Wednesday, December 17, 2008

The Writing Life!

Wednesday, December 17, 2008
Seems that may of us were published in The Writing Life. I thought it would be fun to hear thoughts/ideas on what we wrote. Hopefully it doesn't suck :p

Here's my non-fiction piece.

Writer's Block

I have yet to find my place in the writing world. At twenty, I assume this is normal. Write what you know is the mantra espoused by every writing teacher I have worked with. They don't seem to realize that what I know is greatly affected by what I do not know. An unfortunate thought to barter with when betting your livelihood on one-upping fellow writers in the eyes of a publisher or a professor.

WHAT YOU WILL DO:
Use the blog post about The Writing Life to answer these.
(a) What date does the post carry?
(b) What is the title of the non-fiction piece?
(c) Which mantra do the writer's teachers espouse?

DATA BLOCK:
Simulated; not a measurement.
{"formula": "VRhPtZn", "space_group": "P4mm", "property": "plasma frequency and Fermi velocity", "method": {"name": "r²SCAN", "program": "The DFT code and BoltzTraP2 26.3.1", "known_error": "In our tests on 28 metals, its plasma frequencies missed the measured ones by 13% in the median and were mostly too high, most of all in the magnets Fe and FeSn, at 1.7 and 2.6 times the measured."}, "notes": ["BoltzTraP2 interpolated the bands from 468 irreducible k-points. The sums over the Fermi surface are at 300 K, without spin–orbit coupling. The plasma frequency is Drude's, unscreened. All electrons are taken to have one mean free path λ, which isn't calculated. Correlations that make electrons heavier are left out.", "These are the figures of the magnetic order that is given, and can change much with that order.", "The remaining notes are on the crystal's structure and ground state.", "r²SCAN can give a metal moments that are too large, or that the real one lacks, and can choose the wrong order."], "values": {"plasma_frequency_eV": 4.12, "rms_fermi_velocity_1e5_m_per_s": 4.85, "resistivity_times_mean_free_path_1e-16_ohm_m2": 15.4, "lowest_plasma_frequency_eV": 3.23, "highest_plasma_frequency_eV": 4.5, "resistivity_times_mean_free_path_along_best_axis_1e-16_ohm_m2": 12.8, "resistivity_times_mean_free_path_along_worst_axis_1e-16_ohm_m2": 25.6}, "structure": {"cell": {"a": 2.807, "c": 7.033}, "sites": [["V", "1a", 0, 0, 0], ["Rh", "1b", 0.5, 0.5, 0.2319], ["Pt", "1b", 0.5, 0.5, 0.7392], ["Zn", "1a", 0, 0, 0.4806]], "relaxed_in": "r²SCAN", "starting_structure": "a calculated one from the Alexandria database"}, "ground_state": {"method": "r²SCAN", "program": "dft", "energy_above_hull_meV_per_atom": 34, "magnetic_order": "antiferromagnetic"}, "notes_on_the_results": {"notes": ["The plasma frequency is 4.50 eV in the ab plane and 3.23 along c, with a root mean square of 4.12. On their own k-mesh, these sums have 0.38 states per eV and atom at the Fermi level.", "The resistivity times λ is 12.8 × 10⁻¹⁶ Ω m² in the ab plane and 25.6 along c, with a harmonic mean of 15.4."]}, "run_times": {"this_property": ["r²SCAN single point with band energies, 5 runs (8 atoms, 2,304 k-points, spin-polarised): from 23 s (bands at 84 k-points) to 49 s (bands at 468 k-points) on 16 vCPUs (AMD EPYC), summing to 3.0 min.", "BoltzTraP2, band interpolation and Boltzmann transport, 3 runs (8 atoms): from 11 s (22 bands, 84 irreducible k-points) to 14 s (22 bands, 468 irreducible k-points) on 4 vCPUs (AMD EPYC), summing to 36 s.", "Together these used 50 vCPU-minutes."]}}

RESPONSE AREA:
(a) Wednesday, December 17, 2008
(b) Writer's Block
(c) Write what you know